Henry's answer is very succinct and nice. But let me add another solution, proceeding the lines of your initial thoughts, i.e. working with the complement, thus showing that it is possbile to do it that way.
For this we need some way to detect that we have at least one proper prefix from our language. We introduce
$$
\operatorname{prefcount}_n(L) := \{ u \in L \mid \mbox{at least $n$ proper prefixes of $u$ are contained $L$} \}
$$
then we have
$$
(\min(L))^C = L^C \cup \operatorname{prefcount}_1(L)
$$
and by the closure properties of regular languages by union and complement, if we can establish that the $\operatorname{prefcount}_n$-operator preserves regularity, we are done. (also note that $\operatorname{prefcount}_0(L) = L$). Let $\mathcal A = (X, Q, \delta, q_0, F)$ be an automaton for $L$, then set
$$
Q' := Q \times \{ 0,1,\ldots, n + 1\}, \quad
F' := F \times \{n+1\}
$$
(the second component in the state essentially counts how often we entered a final state in the processing of the word), and
$$
\delta((q, i), x) := \left\{\begin{array}{ll}
(\delta(q,x), i) & \delta(q, x) \notin F \\
(\delta(q,x), i+1) & \delta(q,x) \in F \end{array}\right.
$$
for $i = 0,\ldots, n$ and $\delta((q,n+1), x) := (\delta(q,x), n+1)$.
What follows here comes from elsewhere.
First-principles data

compound  theory  remark  log10 of the desorption rate constant in s⁻¹ (200 °C)  log10 of the desorption rate constant in s⁻¹ (300 °C)  log10 of the desorption rate constant in s⁻¹ (400 °C)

Set $\mathcal A' := (Q', X, \delta', (q_0,0), F')$, I claim $L(\mathcal A') = \operatorname{prefcount}_n(L)$.
To see this, let $u \in \operatorname{prefcount}_n(L)$. Note that by forgetting the second component, the automaton essentially works like the original one (this could be made more precise by the notion of automata homomorphism), or said differently we have $n+1$ ''layers'' of the same automaton that work the same, despite that before entering a final state, we switch to the ''next layer''. Hence if $u$ has $n$ proper prefixes in $L$, by processing $u$ we switch for the first occurence to the first layer, for the second proper prefix to the second layer, hence after processing of the $n$ proper prefixes we are in the $n$-th layer, and here we continue processing $u$ like the original automaton. As $u \in L$ we have to enter a final state one more time, i.e. switch to the $n+1$ layer, then either we are done ($u$ has precisely $n$ proper prefixes from $L$), or we continue processing $u$ in the $n+1$ layer, where we have to enter a final state again as $u \in L$, in either case we end up in a state from $F \times \{n+1\}$, i.e. $u$ is accepted by the automaton. Conversely let $w \in L(\mathcal A')$, then $w$ moves the automaton into a state from $F \times \{n+1\}$. By construction this mean in processing the proper prefixes we must have passed through a final state in the original automaton $n$ times, i.e. $w$ must have $n$ proper prefixes from $U$. $\square$
Finally let me give one easy generalisation of this, define for $U, V \subseteq X^{\ast}$ the language
$$
\operatorname{prefcount}_n(U,V) :=
\{ u \in U \mid \mbox{at least $n$ proper prefixes from $u$ are contained in $V$}\}
$$
and I claim that for regular $U,V$ this set is also regular. Let
\begin{align*}
\mathcal A_1 & = (Q_1, X, \delta_1, q_{01}, F_1) \\
\mathcal A_2 & = (Q_2, X, \delta_2, q_{02}, F_2)
\end{align*}
be two automata for $U$ and $V$ respectively. Then set
$$
Q := Q_1 \times Q_2 \times \{0,\ldots, n+1\}, \quad
F := F_1 \times Q_2 \times \{n+1\}
$$
and
$$
\delta((q, q', i), x) := \left\{
\begin{array}{ll}
(\delta_1(q,x),\delta_2(q',x), i) & \mbox{if } \delta_2(q',x)\notin F \\
(\delta_1(q,x),\delta_2(q',x),i+1) & \mbox{if } \delta_2(q',x) \in F
\end{array}\right.
$$
for $i = 0,\ldots, n$ and
$\delta((q,q',n+1), x) := (\delta_1(q,x), \delta_2(q,x),n+1)$. Set
$\mathcal A = (Q, X, \delta, (q_{01}, q_{02}, 0), F)$
and we have $L(\mathcal A') = \operatorname{prefcount}_n(U,V)$, the proof is similar as above.